§ Problem to solve
Please transcribe, exactly, the line that contains "Superlattices of NbSiC2" and every line after it to the end of the records, and nothing else.

§ Input
Relaxed structures: NbSiC2

Superlattices of NbSiC2 and TaSiC2 were built with (0001) interfaces. Each has n planes of Nb and then n of Ta, and n was varied. Indices refer to the conventional cell of the ordered crystal (P63mc). Each stands free: its atoms and lattice relaxed, so the two kinds of layer share one in-plane lattice. The two pure crystals are given unstrained, in the same structure.

TaNbSi2C4 (P3m1), 1 + 1 superlattice, relaxed in PBEsol:
{"group": "P3m1", "cell": {"a": 3.187, "c": 11.047}, "sites": [["C", "1a", 0, 0, 0.7398], ["C", "1b", "1/3", "2/3", 0.0133], ["C", "1b", "1/3", "2/3", 0.5145], ["C", "1c", "2/3", "1/3", 0.238], ["Nb", "1c", "2/3", "1/3", 0.4339], ["Si", "1b", "1/3", "2/3", 0.1893], ["Si", "1b", "1/3", "2/3", 0.689], ["Ta", "1a", 0, 0, 0.9342]]}

TaNbSi2C4 (P3m1), 2 + 2 superlattice, relaxed in PBEsol:
{"group": "P3m1", "cell": {"a": 3.185, "c": 22.117}, "sites": [["C", "1a", 0, 0, 0.37], ["C", "1a", 0, 0, 0.8689], ["C", "1b", "1/3", "2/3", 0.0071], ["C", "1b", "1/3", "2/3", 0.2575], ["C", "1b", "1/3", "2/3", 0.5069], ["C", "1b", "1/3", "2/3", 0.7566], ["C", "1c", "2/3", "1/3", 0.1194], ["C", "1c", "2/3", "1/3", 0.6195], ["Nb", "1a", 0, 0, 0.9668], ["Nb", "1c", "2/3", "1/3", 0.2171], ["Si", "1b", "1/3", "2/3", 0.0947], ["Si", "1b", "1/3", "2/3", 0.3446], ["Si", "1b", "1/3", "2/3", 0.5944], ["Si", "1b", "1/3", "2/3", 0.8445], ["Ta", "1a", 0, 0, 0.4671], ["Ta", "1c", "2/3", "1/3", 0.7168]]}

§ Answer to this problem
Superlattices of NbSiC2 and TaSiC2 were built with (0001) interfaces. Each has n planes of Nb and then n of Ta, and n was varied. Indices refer to the conventional cell of the ordered crystal (P63mc). Each stands free: its atoms and lattice relaxed, so the two kinds of layer share one in-plane lattice. The two pure crystals are given unstrained, in the same structure.

TaNbSi2C4 (P3m1), 1 + 1 superlattice, relaxed in PBEsol:
{"group": "P3m1", "cell": {"a": 3.187, "c": 11.047}, "sites": [["C", "1a", 0, 0, 0.7398], ["C", "1b", "1/3", "2/3", 0.0133], ["C", "1b", "1/3", "2/3", 0.5145], ["C", "1c", "2/3", "1/3", 0.238], ["Nb", "1c", "2/3", "1/3", 0.4339], ["Si", "1b", "1/3", "2/3", 0.1893], ["Si", "1b", "1/3", "2/3", 0.689], ["Ta", "1a", 0, 0, 0.9342]]}

TaNbSi2C4 (P3m1), 2 + 2 superlattice, relaxed in PBEsol:
{"group": "P3m1", "cell": {"a": 3.185, "c": 22.117}, "sites": [["C", "1a", 0, 0, 0.37], ["C", "1a", 0, 0, 0.8689], ["C", "1b", "1/3", "2/3", 0.0071], ["C", "1b", "1/3", "2/3", 0.2575], ["C", "1b", "1/3", "2/3", 0.5069], ["C", "1b", "1/3", "2/3", 0.7566], ["C", "1c", "2/3", "1/3", 0.1194], ["C", "1c", "2/3", "1/3", 0.6195], ["Nb", "1a", 0, 0, 0.9668], ["Nb", "1c", "2/3", "1/3", 0.2171], ["Si", "1b", "1/3", "2/3", 0.0947], ["Si", "1b", "1/3", "2/3", 0.3446], ["Si", "1b", "1/3", "2/3", 0.5944], ["Si", "1b", "1/3", "2/3", 0.8445], ["Ta", "1a", 0, 0, 0.4671], ["Ta", "1c", "2/3", "1/3", 0.7168]]}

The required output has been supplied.